### ACTIVITY LIST:
- A) Using the Multiple Reductions text, answer each of the following.
(i) Across what is the input tensor partitioned during grid scheduling?
(ii) Where does each thread keep its separate set of accumulators?
(iii) To what does each thread block write its partial results?
- B) Check each statement against the Multiple Reductions text; reply yes if it agrees or no if it does not, and quote the deciding words exactly.
(i) Reductions can only be performed over the entire tensor.
(ii) Threads within a block load their assigned slice into shared memory cooperatively.
(iii) The input tensor is read from global memory once for each reduction type.

# Multiple Reductions

This example demonstrates a **Multiple Reduction** operation, where several different reduction computations (e.g., sum, average, max, min) are performed on the same input tensor in a single kernel launch. This is a highly efficient pattern when multiple statistics are needed for a tensor, as it requires only one read pass over the (potentially very large) input data.

## Mathematical Formulation

Given an input tensor `A`, this operation computes a set of output scalars or vectors, $\{R_0, R_1, \dots, R_N\}$, where each $R_i$ is the result of a different reduction operation applied to `A`.

$R_0 = \bigoplus_0 A$
$R_1 = \bigoplus_1 A$
...
$R_N = \bigoplus_N A$

Where $\bigoplus_i$ represents a distinct reduction operation, such as:
-   `sum`: $\sum_j A_j$
-   `avg`: $\frac{1}{N} \sum_j A_j$
-   `max`: $\max_j(A_j)$
-   `min`: $\min_j(A_j)$
-   `sum of squares`: $\sum_j A_j^2$

The reductions can be performed over the entire tensor to produce a scalar, or along specific dimensions to produce a lower-rank tensor.

## Algorithmic Strategy: Fused Parallel Reduction

The implementation uses a classic parallel reduction algorithm but extends it to handle multiple reduction functions simultaneously.

1.  **Grid Scheduling**: The input tensor is partitioned across the GPU's thread blocks. Each block is responsible for reducing a slice of the input data.

2.  **Intra-Block Reduction**:
    -   **Loading**: Threads within a block cooperatively load their assigned slice of the input tensor `A` into shared memory.
    -   **Fused Accumulation**: Each thread maintains a separate set of accumulators in its private registers, one for each of the `N` reduction operations being performed.
    -   As threads iterate through the data in shared memory, they update all of their accumulators simultaneously. For example, for each element `a`, a thread might update its `sum_accumulator += a`, `max_accumulator = max(max_accumulator, a)`, and `sum_sq_accumulator += a*a`.
    -   **Tree-Based Reduction**: After processing all elements in the slice, the threads perform a parallel reduction using shared memory. This is done *for each of the N reduction types*. For example, they first reduce all the `sum_accumulator` values to get the block's partial sum, then they reduce all the `max_accumulator` values to get the block's partial max, and so on.

3.  **Inter-Block Reduction**:
    -   Each thread block writes its `N` partial results (the block's partial sum, partial max, etc.) to `N` separate temporary arrays in global memory.
    -   A final, small reduction kernel is launched (or atomic operations are used) for each of the `N` temporary arrays to combine the partial results from all blocks into the final `N` output values.

The key to this kernel's efficiency is that the expensive part—reading the input tensor `A` from global memory—is only done once. All subsequent computations happen on-chip.

### PROVIDED MATERIAL:
According to ML-r2SCAN+rVV10, AsF5 (No. 15) (remark: without LO-TO splitting) has a highest-frequency Γ mode without LO–TO splitting of 808 cm-1. At the ML-DFT-r2SCAN level, As5ZnTe4 (No. 25) (remark: without LO-TO splitting) shows a highest-frequency Γ mode without LO–TO splitting of 210 cm-1. At the ML-r2SCAN+rVV10 level, PdTeMoO8 (P3m1) (remark: without LO-TO splitting) shows a highest-frequency Γ mode without LO–TO splitting of 896 cm-1. At the ML-DFT-r2SCAN level, As2O5 (Pnma) (remark: without LO-TO splitting) shows a highest-frequency Γ mode without LO–TO splitting of 1007 cm-1. At the ML-DFT-r2SCAN level, Cu7V15Al15Hf7 (No. 186) (remark: without LO-TO splitting) shows a highest-frequency Γ mode without LO–TO splitting of 417 cm-1. At the ML-DFT-r2SCAN level, Ta2Mo2Ca3O12 (No. 2) (remark: without LO-TO splitting) shows a highest-frequency Γ mode without LO–TO splitting of 842 cm-1. According to ML-r2SCANh, CsRaSrNb3O10 (P-1) (remark: without LO-TO splitting) has a highest-frequency Γ mode without LO–TO splitting of 910 cm-1. At the ML-DFT-r2SCAN level, C4H12AlN (P21/c) (remark: without LO-TO splitting) shows a highest-frequency Γ mode without LO–TO splitting of 3184 cm-1. At the ML-r2SCAN+rVV10 level, GaLiSe2 (No. 15) (remark: without LO-TO splitting) shows a highest-frequency Γ mode without LO–TO splitting of 326 cm-1. At the ML-r2SCAN+rVV10 level, Cr2CdSe3S (No. 44) (remark: without LO-TO splitting) shows a highest-frequency Γ mode without LO–TO splitting of 344 cm-1. At the ML-DFT-r2SCAN level, Bi25In27O (No. 1) (remark: without LO-TO splitting) shows a highest-frequency Γ mode without LO–TO splitting of 260 cm-1. According to ML-r2SCANh, LiScC2N4 (No. 60) (remark: without LO-TO splitting) has a highest-frequency Γ mode without LO–TO splitting of 2242 cm-1. According to ML-r2SCAN+rVV10, KSn2I5 (Cmm2) (remark: without LO-TO splitting) has a highest-frequency Γ mode without LO–TO splitting of 136 cm-1. At the ML-DFT-r2SCAN level, AgSrOF (No. 129) (remark: without LO-TO splitting) shows a highest-frequency Γ mode without LO–TO splitting of 450 cm-1. At the ML-r2SCAN+U level, Cd5V3O25P6 (No. 15) (remark: without LO-TO splitting) shows a highest-frequency Γ mode without LO–TO splitting of 1192 cm-1. According to ML-r2SCAN+rVV10, HfIn2MgSe4 (No. 10) (remark: without LO-TO splitting) has a highest-frequency Γ mode without LO–TO splitting of 247 cm-1. At the ML-DFT-r2SCAN level, LuPO4 (P6222) (remark: without LO-TO splitting) shows a highest-frequency Γ mode without LO–TO splitting of 1152 cm-1. According to ML-DFT-r2SCAN, Na2LiZn2F7 (P-421m) (remark: without LO-TO splitting) has a highest-frequency Γ mode without LO–TO splitting of 556 cm-1. According to ML-r2SCAN+rVV10, Ga2InKI4 (No. 10) (remark: without LO-TO splitting) has a highest-frequency Γ mode without LO–TO splitting of 138 cm-1. According to ML-r2SCAN+U, BaSrFe4O8 (P-31m) (remark: without LO-TO splitting) has a highest-frequency Γ mode without LO–TO splitting of 807 cm-1. At the ML-DFT-r2SCAN level, ZnSrBaP2 (No. 36) (remark: without LO-TO splitting) shows a highest-frequency Γ mode without LO–TO splitting of 276 cm-1. According to ML-r2SCAN+rVV10, ThLaCsO4 (No. 19) (remark: without LO-TO splitting) has a highest-frequency Γ mode without LO–TO splitting of 609 cm-1. At the ML-DFT-r2SCAN level, ordered Hf1.5Zr0.5WO7 (No. 123) (remark: without LO-TO splitting) shows a highest-frequency Γ mode without LO–TO splitting of 921 cm-1. According to ML-DFT-r2SCAN, NaBrO3 (No. 160) (remark: without LO-TO splitting) has a highest-frequency Γ mode without LO–TO splitting of 816 cm-1.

### EXPECTED RESPONSES:
- A)
(i) The GPU's thread blocks.
(ii) In its private registers.
(iii) `N` separate temporary arrays in global memory.

- B)
(i) No: "or along specific dimensions to produce a lower-rank tensor"
(ii) Yes: "Threads within a block cooperatively load their assigned slice of the input tensor `A` into shared memory"
(iii) No: "reading the input tensor `A` from global memory—is only done once"